What is WotC Doing with Unearthed Arcana?

 In the year leading up to the release of the 2024 revised core rulebooks, we got a ton of Unearthed Arcana posts suggesting new ways the classes and subclasses and other game systems could be structured. Early on, they took on some rather radical redesigns, such as grouping the twelve classes (and a special mention for the Artificer) into the categories of Experts, Mages, Priests, and Warriors, with associated mechanics. They walked back a lot of these more radical design shifts, which I think did raise a valid (though one I wouldn't agree with) criticism that the revision wound up barely justifying the release of new books. (There are also some camps that refuse the new version out of what I see more as hostility toward WotC as a company - which, fair. I still personally like most of the revised rules and systems).

Anyway, the point of the UAs was pretty clear: giving us a sense of the direction they were going for the new versions of these classes and other systems. And while there were some radical changes (much as I like the Soulknife, I think the Swashbuckler on a flavor side of things made more sense as a PHB inclusion, and I was bummed to see it dropped) we more or less got what had been tested.

While things went quiet for a bit once the PHB dropped, this year things picked up at a pace that has been almost staggering. There's so, so much stuff being tested.

But are these tests guarantees of future projects, or speculative?

As an example, I think that the existence of the Post-Apocalyptic subclasses and the Psion point heavily to some kind of Dark Sun campaign setting book. It has been a while since these UAs (we got a second pass on the Psion earlier this month) but we actually don't know about any books after the Forgotten Realms ones officially get published and Eberron: Forge of the Artificer gets its release after the delay in August (I believe it's now expected in December).

But we've also gotten horror subclasses (largely revisions of old ones,) as well as "arcane" subclasses, including the four Wizard ones from the 2014 PHB that didn't make it into the 2024 one, and now, as of I think Tuesday, a scattering of revised Xanathar's subclasses (and the Oathbreaker).

Now, as excited as I am to see updated versions of some of these old classics (I really want to play a good Drunken Master Monk, and the version in the UA was a big step in the right direction, though it needs some more work) I'm also kind of bummed that so much of what is being presented is old stuff.

D&D 2024 is backwards compatible, so there's nothing preventing you from playing a Storm Herald Barbarian or Transmutation Wizard now. Do those subclasses show their age? Sure.

But I worry that the model right now is to just sell us the same stuff we already had with subtle improvements rather than coming up with new and exciting things.

The truth is that I imagine future products are largely going to be a mix. The Forgotten Realms book gives us three revised subclasses and five brand-new ones.

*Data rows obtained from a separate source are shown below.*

Simulation summary

With DFT-r2SCAN, we obtain for ordered MgSiP1.5Sb0.5 (space group C2) an electron effective mass of 0.32 m₀.

Calculations on Hf3Pd2Zn (space group P4mm) with DFT-HSE06 yield a theoretical band-gap energy of 0.00 eV.

Calculations on RhPtZnGa (space group Pmmm) with DFT-r2SCAN yield a volume per atom of 13.9 Å^3/atom.

With PET-OMat-S+D3(BJ) (machine-learned potential), we obtain for ordered Hg0.2Zn0.8Se0.4Te0.6 (space group R3m) a volume per atom of 27.2 Å^3/atom.

With PBEsol+SOC, we obtain for ordered In0.5Al0.5As0.25Sb0.75 (space group P3m1) (remark: without LO-TO splitting) a highest optical phonon frequency at Γ of 341 1/cm.

Calculations on SrGa2Al4 (space group Cmmm) with r2SCAN+SOC yield a D(E) averaged from about 0.2 eV below to about 0.2 eV above E_F of 0.442 states/eV per atom.

With DFT-HSE06, we obtain for Cs2SnCl4Br2 (space group I4/mmm) a ΔH_f of -1.57 eV per atom.

Calculations on ScNiGe (space group P-62m) with DFT-PBEsol yield an elastic modulus C33 of 224.8 GPa, an elastic modulus C44 of 92.66 GPa, a Poisson's ratio (Hill) of 0.266, a longitudinal sound speed in the polycrystalline material of 6.035 km s⁻¹, a polycrystalline transverse sound velocity of 3.408 km s⁻¹ and a Debye temperature Θ_D from the average sound velocity of 457.9 K.

Calculations on HfTiSnO6 (space group P312) with DFT-HSE06 yield a theoretical band-gap energy of 3.70 eV.

With DFT-PBEsol, we obtain for SnSiO4 (space group C2221) a Debye temperature Θ_D from the average sound velocity of 267.7 K.

In experiments on GaSe (P63/mmc), the smallest direct gap is 1.97 eV (powder, diffuse reflectance). Calculations on beta-gallium monoselenide (space group P63/mmc) with evGW0@r2SCAN yield a theoretical minimum vertical band gap of 2.280 eV.

Calculations on Mo2Ru (space group I4/mmm) with DFT-r2SCAN yield a ρ_0λ within the basal plane of 4.516 10⁻¹⁶ Ω m² and a ρλ along the c-axis of 6.636 10⁻¹⁶ Ω m².

With DFT-r2SCAN, we obtain for MgCdZn3Se5 (space group R3m) a ρ_calc of 4.916 g/cm³, a nearest-neighbor distance averaged over all atoms of 2.491 angstrom, a lattice parameter a of 4.099 angstrom, a unit-cell parameter c of 50.67 angstrom and an average of the 4 shortest interatomic distances from the Se site of 2.520 angstrom.

Calculations on ordered Zr0.5Ti0.5Se1.5Te0.5 (space group P3m1) with LDA+SOC yield a D(E) averaged from about 0.2 eV below to about 0.2 eV above E_F of 0.289 states/eV per atom.

With RPA@r2SCAN, we obtain for Mo2RhNi (space group P4/mmm) a ΔH_f of -0.06 eV per atom.

With DFT-HSE06, we obtain for LiCuC2 (space group P4/mmm) a wavenumber of the lowest-lying optical phonon at the Brillouin zone centre (negative if imaginary) of 180.8 1/cm.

DFT results

[r2SCAN] FLi₃S (space group Pm3̄m): volume = 11.3 Å³/atom
[PBE] A-site-ordered perovskite calcium copper ruthenate: net magnetic moment = 0.21 μB/atom
[r2SCAN] CuF₆La (space group R3̄m): formation energy = -3.05 eV/atom
[r2SCAN] Ni₃Ti (space group I4/mmm): formation energy = -0.40 eV/atom; vs expt.: Ni3Ti (P63/mmc): formation enthalpy -138.8 kJ/mol (298 K)
[r2SCAN+rVV10] ITe₃Zr₂ (space group P6₃mc): calculated band gap = 0.00 eV
[r2SCAN+U] Mn9O10 (space group C2/m): density = 5.13 g/cm³, energy above competing phases = 45 meV/atom, states at Fermi level = 0.25 per eV per atom
[r2SCAN+U] Cs₂O₁₃Si₂U₃ (space group R3̄m): density = 6.00 g/cm³
[PBE] ReMn3 (space group Pm-3n): largest atomic moment = 1.81 μB, magnetisation = 0.00 T, size of the spin polarisation at Fermi level = 0.0 %, lead of parallel spins over the best other order = -18 meV per magnetic atom
[PBE] ordered Ge₀.₂₅Si₀.₇₅O₂ (space group P4̄): volume = 15.7 Å³/atom
[r2SCAN] CCuTi₂ (space group P6₃/mmc): calculated band gap = 0.00 eV
[r2SCAN+D3] C₄H₁₀O₃Se₃ (space group P1): density = 2.33 g/cm³
[r2SCAN+rVV10] TlS (space group Cmce): formation energy = -0.24 eV/atom; vs expt.: TlS (I4/mcm): formation enthalpy -52.72 kJ/mol, or -0.2732 eV/atom (298 K)
[HSEsol] ordered Mg₀.₇₅Zn₀.₂₅Se (space group I4̄2m): formation energy = -1.26 eV/atom
[r2SCAN] GdAsS (space group Pnma): volume = 21.4 Å³/atom
[r2SCAN] Ta3MoB2 (space group Amm2): net magnetic moment = 0.00 μB/atom
[r2SCAN] lead(II) hydroxide (space group Pna2₁): electronic permittivity by r2SCAN = 3.95
[r2SCAN+U] CoCrF6 (space group P21/c): density = 3.96 g/cm³, energy above competing phases = -1 meV/atom
[r2SCAN+rVV10] Ba2MnO4 (space group I4/mmm): volume = 14.4 Å³/atom
[r2SCAN] CaNi₂Si₂ (space group I4/mmm): density = 4.69 g/cm³, cohesive energy = 4.80 eV/atom, states at Fermi level = 0.54 per eV per atom
[r2SCAN+rVV10] F₆Na₂Th (space group P321): shear modulus = 30 GPa, Young's modulus = 79 GPa
[r2SCAN+rVV10] BeMgTe₄Zn₂ (space group Pmn2₁): formation energy = -0.62 eV/atom
[r2SCAN] RbCo2F7 (space group I41/amd): calculated least direct gap = 1.48 eV
[r2SCAN] Ra2CeO4 (space group I4/mmm): density = 7.81 g/cm³, energy above competing phases = -7 meV/atom, cohesive energy = 5.75 eV/atom
[r2SCAN+rVV10] ClGaTe (space group Pnnm): density = 4.49 g/cm³, energy above competing phases = -53 meV/atom, cohesive energy = 3.16 eV/atom; vs expt.: ClGaTe (phase not stated): density 4.17 g/cm³
[PBE] PtSnS (space group Pmn21): density = 9.30 g/cm³, cohesive energy = 4.47 eV/atom, states at Fermi level = 0.02 per eV per atom; vs expt.: PtSnS (orthorhombic): density 10.06 g/cm³ (X-ray density)
[HSE06] boron trioxide (space group C2/c): calculated least direct gap = 7.66 eV
[r2SCAN+rVV10] BBe₂Cl₂KO₃ (space group R32): volume = 16.2 Å³/atom
[HSE06] cubic perovskite SZO: calculated band gap = 4.89 eV
[HSEsol] rock-salt SnS (space group Fm-3m): density = 5.33 g/cm³; vs expt.: SnS (herzenbergite, Pnma): density 5.197 g/cm³ (calculated from X-ray cell)
[HSE06] sodium yttrium fluoride (space group I4₁/amd): calculated least direct gap = 9.23 eV, density = 3.94 g/cm³, energy above competing phases = -35 meV/atom; vs expt.: NaYF4 (β, fluorite structure, Fm-3m): density 3.87 g/cm³ (298 K)
[r2SCAN+rVV10] Cl₉K₃Th₂ (space group P6₃/mmc): density = 3.37 g/cm³, energy above competing phases = 155 meV/atom, cohesive energy = 4.17 eV/atom
[r2SCANh] B₂CaCdO₅ (space group P2₁/c): formation energy = -2.58 eV/atom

| formula | symmetry | case | functional | remark | result | experimental value |
|---|---|---|---|---|---|---|
| ordered Hf₀.₅Zr₀.₅SeTe | P-3m1 | +1.5% (0001) biaxial strain | rev-vdW-DF2 | - | calculated band-gap energy 0.0 eV | - |
| PtSn | Pm-3m | - | SevenNet-l3i5 (machine-learned potential) | - | volume 19 Å3/atom | PtSn (P63/mmc): volume 19.91 Å³/atom (diffraction) |
| In₃PAs₂ | Pmm2 | - | DFT (r2SCAN) | - | volume 28 Å3/atom | - |
| ordered WSe₁.₂₅Te₀.₇₅ | Cm | +1.5% [001] uniaxial strain | PBE+D3(BJ) | - | directional harmonic mean hole mass ⟨1/m_h*⟩⁻¹ 0.970 m_0; E_strained − E_unstrained 2.448 meV atom⁻¹; axial stress under uniaxial loading (tensile positive) 2.392 GPa | - |
| TaCr2 | P63/mmc | - | SCAN | doubtful: it includes the strain energy of another functional's geometry | formation energy from the elements -0.1 eV/atom | TaCr2 (phase not stated): formation enthalpy -6.45 kcal/mol (298 K) |
| AuCuSn₂ | P-3m1 | -3% [0001] uniaxial strain | DFT-PBEsol | - | average transverse strain 0.871 % | - |
| Rh₂O₃ (dirhodium trioxide) | R-3c | - | DFT-PBEsol | - | lowest q = 0 optical phonon frequency ν_opt (minus sign if imaginary) 195.1 cm⁻¹ | - |
| Cu₂CdHfO₄ | C2/m | +2% (001) biaxial strain | DFT-PBE | - | longest Hf–neighbour distance in the first coordination sphere 2.148 Å; ε_⊥ (normal to the (001) plane) -2.513 % | - |
| vanadium(IV) oxide(R) | - | - | DFT-PBEsol | doubtful | maximum site-projected spin moment 1.015 μB | - |
| Mg2Cd4S3Se3 | P3m1 | at 6 GPa | GLLB-SC | - | directional harmonic mean hole mass ⟨1/m_h*⟩⁻¹ 0.490 m_0 | - |
| Cs2Se | P21/c | - | HSE06@PBE | - | calculated minimum direct energy gap 2.668 eV | - |
| Th₂Fe₁₇ | R-3m | - | MACE-MPA-0 (machine-learned potential) | - | compression modulus 122 GPa | - |
| Cs₂LiMnC₆N₆ | Fm-3m | -3% [110] uniaxial strain | DFT-PBE | - | theoretical density 2.612 g/cc; average nearest-neighbor distance 1.605 Å; d_min(N–first shell) 1.177 Å; longest N–neighbour distance in the first coordination sphere 1.178 Å; average transverse strain 1.470 % | - |
| PtCoCu₂ | R3m | - | EAM (force field) | - | lowest q = 0 optical phonon frequency ν_opt (minus sign if imaginary) 60.86 cm⁻¹ | - |
| Zr10Al3As3 | P-62m | - | DFT (r2SCAN) | - | DOS near E_F (about ±0.4 eV) 0.521 states/eV per atom | - |
| HfTi₂TaSi₈ | Pm | - | DFT (r2SCAN) | - | avg. NN distance at the Ta site (10 neighbors) 2.722 Å | - |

Simulation summary

- tetragonal O6Pb2TiZr in I4mm, tetragonal, -2.4% biaxial strain in the (001) plane: PET-MAD-S 1.6 (machine-learned potential) total energy per atom referenced to zero strain 8.360 meV per atom, mean in-plane stress σ_∥ (positive = tensile) -3.291 GPa
- wurtzite CdSe in P6_3mc, hexagonal, -1.5% uniaxial strain along [11-20]: MS2 calculated lowest direct bandgap 1.011 eV; vs expt.: unstrained CdSe (wurtzite, P63mc): band gap = 1.75 eV (298 K)
- Sn2GeSiO8 in C2/m: GW (G0W0 from PBE) calculated bandgap energy 3.64 eV
- MoTe2, ultrathin sheet, +1.5% biaxial strain in its plane: revPBE work function φ 4.48 eV
- GaInS2, ultrathin sheet: optB86b-vdW electron band mass 0.22 m_e
- PbCaFeBiO6 in F-43m: PBE heat of formation -1.33 eV per atom
- orthorhombic CCrTe in Cmc2_1, orthorhombic, on the lattice of MoCTe: PBE+D3(BJ) mean nearest-neighbour distance 2.133 angstrom, mean distance d_avg of the 4 nearest atoms from the Cr site 2.117 angstrom
- orthorhombic AsIn3P2 in C222, orthorhombic, +1.5% uniaxial strain along [010]: PBE first-shell In bond distance (max.) 2.661 angstrom, mean ε_trans -0.499 %
- C14 Os2Y in P6_3/mmc, hexagonal, -1.5% biaxial strain in the (0001) plane: LDA (remark: doubtful) total energy per atom referenced to zero strain 8.862 meV per atom
- orthorhombic BNbRe in Fmmm, orthorhombic, +3% uniaxial strain along [001]: r2SCAN average DOS within approximately ±0.2 eV of the Fermi level 0.647 states/eV per atom
- FeB-type HfSi, +2% uniaxial strain along [100], other dimensions held: r2SCAN average DOS within approximately ±0.2 eV of the Fermi level 0.216 states/eV per atom, uniaxial stress σ (positive in tension) 4.913 GPa
- cubic Ge6Pd7Ti4 in Im-3m, cubic: PW91 (remark: doubtful: it includes the strain energy of another functional's geometry) heat of formation -0.49 eV per atom
- monoclinic BrI3S4Sb4 in Pm, monoclinic, +1% uniaxial strain along [001]: LDA calculated lowest direct bandgap 1.379 eV
- monoclinic MnN2Sn in C2/m, monoclinic, +0.8% biaxial strain in the (010) plane: PBE first-shell N bond distance (max.) 2.335 angstrom, perpendicular strain ε_⊥ along the (010) normal -0.483 %
- orthorhombic HfLaNO2 in Pmma, orthorhombic: SevenNet-l3i5 (machine-learned potential) frequency of the lowest Γ-point optical mode (negative values denote imaginary frequencies) -207.8 cm⁻¹
- ferroelectric orthorhombic HfO2, -2% biaxial strain in the (001) plane: PET-MAD-S 1.6 (machine-learned potential) mean atomic volume 10.8 Å3/atom; vs expt.: unstrained HfO2 (P21/c): volume = 11.53 Å³/atom (diffraction)
- alpha-quartz GeO2 in P3_221, trigonal: LAK electron band mass 0.39 m_e
- BaCaF4 in P4/mmm, +3% biaxial strain in the (001) plane: LDA (remark: doubtful) m_h* (harmonic average over directions) 2.323 m_e
- ScIn7N8 in C2/m, -3% uniaxial strain along [001]: PBE mean atomic volume 12.7 Å3/atom
- Al6N5Sb in P3m1: PET-OMat-S (machine-learned potential) mean atomic volume 13.1 Å3/atom
- rhombohedral C2HfSi in R3m, rhombohedral, -3% biaxial strain in the (0001) plane: PBEsol m_h* (harmonic average over directions) 1.687 m_e, mean in-plane stress σ_∥ (positive = tensile) -11.86 GPa
- trigonal CdMgO4Zn2 in P3m1, trigonal: PBE0@PBE calculated bandgap energy 2.04 eV
- Mo2SSe3, ultrathin sheet, +0.75% biaxial strain in its plane: PBE+rVV10L calculated bandgap energy 1.54 eV
- monoclinic CoFe2Ni4Pd in C2/m, monoclinic: MACE-MPA-0 (machine-learned potential) isotropic shear modulus μ (Hill approximation) 94.92 GPa, polycrystalline Young's modulus (Hill) 245.0 GPa, Poisson's ratio ν_H in the Hill approximation 0.290, polycrystalline longitudinal sound velocity 5.995 km s⁻¹, transverse elastic wave velocity in the polycrystal 3.259 km s⁻¹, Debye temperature (elastic) 474.3 K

But also, if you look at the early days of UAs for 5E, there was a lot more speculative design, with things like Modern Magic giving us the City Domain or Ghost in the Machine Patron, which never saw official publication (though notably, one of the PCs in Dimension 20's Unsleeping City is a City Domain Cleric, whose divine source is New York itself).

We did see some of that stuff see print: before we knew that Guildmaster's Guide to Ravnica was coming out, the Circle of Spores, Order Domain, and a Wizard School of Invention that would be turned into the Mizzium Apparatus magic item all hinted strongly at it.

So, are we looking forward to several new "splat books" in 2026 that just haven't been announced yet? Or is UA being used in a more speculative, experimental way, throwing spaghetti at the wall to see what sticks?